Check these three statements against the mailing list message on the loss of an Ethernet adaptor. For each one, answer yes if it agrees with the message or no if it does not, and quote the words that decide it.
(a) The issue was first raised in September.
(b) Steve wrote that a newer e1000e driver fixes the problem.
(c) Bug report 632650 was closed as a duplicate of another report.

EXTRACTED TEXT »
==========
[CentOS] Loss of Ethernet adaptor

Wed Oct 15 15:41:05 UTC 2014
James B. Byrne <byrnejb at harte-lyne.ca>

This is a return to an issue I first raised back in June. We had a similar
occurrence in September while I was away and so I am revisiting the entire
matter.

Steve Clark on 6 Jun 16:02 2014 wrote:
> Hi,
>
> We ran into this problem also - the interface would disappear.
> There is newer e1000e driver that fixes it or you could
> add pcie_aspm=off to your kernel command line.
>
> HTH,
> Steve

I have run into other reports of similar occurrences and some of these refer
to this bug report:  https://bugzilla.redhat.com/show_bug.cgi?id=632650

However, that report is closed as being  a duplicate of: 
https://bugzilla.redhat.com/show_bug.cgi?id=562273

Which is not available to viewing by the great unwashed.

Nonetheless, following the discussion thread in the bug report that I can view
it appears that this issue was supposedly resolved sometime in late 2012. 
>From what I can gather the fix was to disable ASPM L1 for this model adaptor
in the e1000e driver module.

* Upstream commit d4a4206ebbaf48b55803a7eb34e330530d83a889 - e1000e: Disable
ASPM L1 on 82574

However, when I run lspci -vvv on the host that exhibited the problem I see this:

. . .
==========
INPUT DATA »
Computed values

SrMg10Ag2 [#69] was studied in r2SCAN, where its states at the Fermi level per eV per atom of its element (Sr 4d) equals 1.81 and its states at the Fermi level per eV per atom of its element (Ag 4d) equals 0.051. Ca2Ag2In [#71] was studied in r2SCAN, where its states at the Fermi level per eV per atom of its element (Ca 3d) equals 0.35, its states at the Fermi level per eV per atom of its element (Ag 4d) equals 0.040, its states at the Fermi level per eV per atom of its element (In 5s) equals 0.030 and its states at the Fermi level per eV per atom of its element (In 5p) equals 0.86. Within r2SCAN, LaAuAl [#62] is found to have a states at the Fermi level per eV per atom of its element (La 5d) of 1.08, a states at the Fermi level per eV per atom of its element (La 4f) of 0.13, a states at the Fermi level per eV per atom of its element (Au 5d) of 0.12 and a states at the Fermi level per eV per atom of its element (Al 3p) of 0.83. Within r2SCAN+rVV10, TaTe4 [P4/ncc] is found to have a states at the Fermi level per eV per atom of its element (Ta 5d) of 0.20, a states at the Fermi level per eV per atom of its element (Te 5s) of 0.011 and a states at the Fermi level per eV per atom of its element (Te 5p) of 0.12. Mg2PtAg [Pmmm] was studied in r2SCAN, where its states at the Fermi level per eV per atom of its element (Pt 5d) equals 0.23 and its states at the Fermi level per eV per atom of its element (Ag 4d) equals 0.030. Within r2SCAN, Hf6RhZn5 [#71] is found to have a states at the Fermi level per eV per atom of its element (Hf 5d) of 0.67, a states at the Fermi level per eV per atom of its element (Rh 4d) of 0.98 and a states at the Fermi level per eV per atom of its element (Zn 3d) of 0.011. Within r2SCAN, YCoIr [Imma] is found to have a states at the Fermi level per eV per atom of its element (Y 4d) of 0.27, a states at the Fermi level per eV per atom of its element (Co 3d) of 0.82 and a states at the Fermi level per eV per atom of its element (Ir 5d) of 0.44. Within r2SCAN, Y7Pd3 [#186] is found to have a states at the Fermi level per eV per atom of its element (Y 4d) of 1.24 and a states at the Fermi level per eV per atom of its element (Pd 4d) of 0.15. Er2MgGe2 [#127] was studied in r2SCAN, where its states at the Fermi level per eV per atom of its element (Er 5d) equals 0.42, its states at the Fermi level per eV per atom of its element (Ge 4s) equals 0.003 and its states at the Fermi level per eV per atom of its element (Ge 4p) equals 0.13. Within r2SCAN+U, Sr6Ca2Mn3Fe5O24 [P2] is found to have a states at the Fermi level per eV per atom of its element (Sr 4d) of 0.004, a states at the Fermi level per eV per atom of its element (Ca 3d) of 0.004, a states at the Fermi level per eV per atom of its element (Mn 3d) of 0.065, a states at the Fermi level per eV per atom of its element (Fe 3d) of 0.13 and a states at the Fermi level per eV per atom of its element (O 2p) of 0.14. CoNi6Zn3 [#11] was studied in r2SCAN, where its states at the Fermi level per eV per atom of its element (Co 3d) equals 1.00, its states at the Fermi level per eV per atom of its element (Ni 3d) equals 0.76 and its states at the Fermi level per eV per atom of its element (Zn 3d) equals 0.014. Th4Ge3N2 [C2/m] was studied in r2SCAN, where its states at the Fermi level per eV per atom of its element (Th 6d) equals 0.13, its states at the Fermi level per eV per atom of its element (Th 5f) equals 0.043, its states at the Fermi level per eV per atom of its element (Ge 4s) equals 0.006, its states at the Fermi level per eV per atom of its element (Ge 4p) equals 0.078 and its states at the Fermi level per eV per atom of its element (N 2p) equals 0.013.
Simulation summary

Calculations on the (11-20) surface of AlInO3 (space group R3c) (10.3 Å film) with DFT (r2SCAN) yield an electron affinity of 4.42 eV. Calculations on the (11-20) surface of GaAlNAs (space group P3m1) (5.3 Å film) with DFT-LDA yield an electron affinity of 4.85 eV. Calculations on an ultrathin sheet of Sb2Te3 (space group R-3m) (1 layer) with hybrid DFT (HSE06) yield an electron affinity of 4.07 eV. With DFT (r2SCAN), we obtain for the CuPt-type GaAs0.5Sb0.5(11-20) surface (4.2 Å film) an electron affinity of 3.76 eV. With DFT (r2SCAN), we obtain for the (100) face of titanium tungsten oxide (TiWO5) (space group Pmn21) (3.8 Å film) an electron affinity of 4.12 eV. Calculations on the zinc-blende Si0.5Ge0.5(110) surface (5.9 Å film, hydrogen-capped) with optB88-vdW yield an electron affinity of 3.16 eV. With DFT-LDA, we obtain for the (10-10) surface of wurtzite AlN (space group P63mc) (10.8 Å film) an electron affinity of 3.27 eV. In the lab, AlN (wurtzite, P63mc) shows an electron affinity of 1.9 eV (298 K). Calculations on the (0001) face of indium gallium oxide (InGaO3) (space group R-3) (18.8 Å film) with DFT (PBEsol) yield an electron affinity of 4.51 eV.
Compound  Symmetry  Theory  Elastic constant C13 [GPa]  Elastic constant C33 [GPa]  Elastic constant C44 [GPa]  Poisson's ratio (Hill average)  Longitudinal speed of sound in a polycrystal [km/s]  Transverse speed of sound in a polycrystal [km/s]
trigonal Al1 O3 Si1  No. 162  PBEsol  73.43  239.7  58.95  0.261  9.328  5.303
==========
RESPONSE »
(a) No: "an issue I first raised back in June".
(b) Yes: "There is newer e1000e driver that fixes it".
(c) Yes: "that report is closed as being  a duplicate of".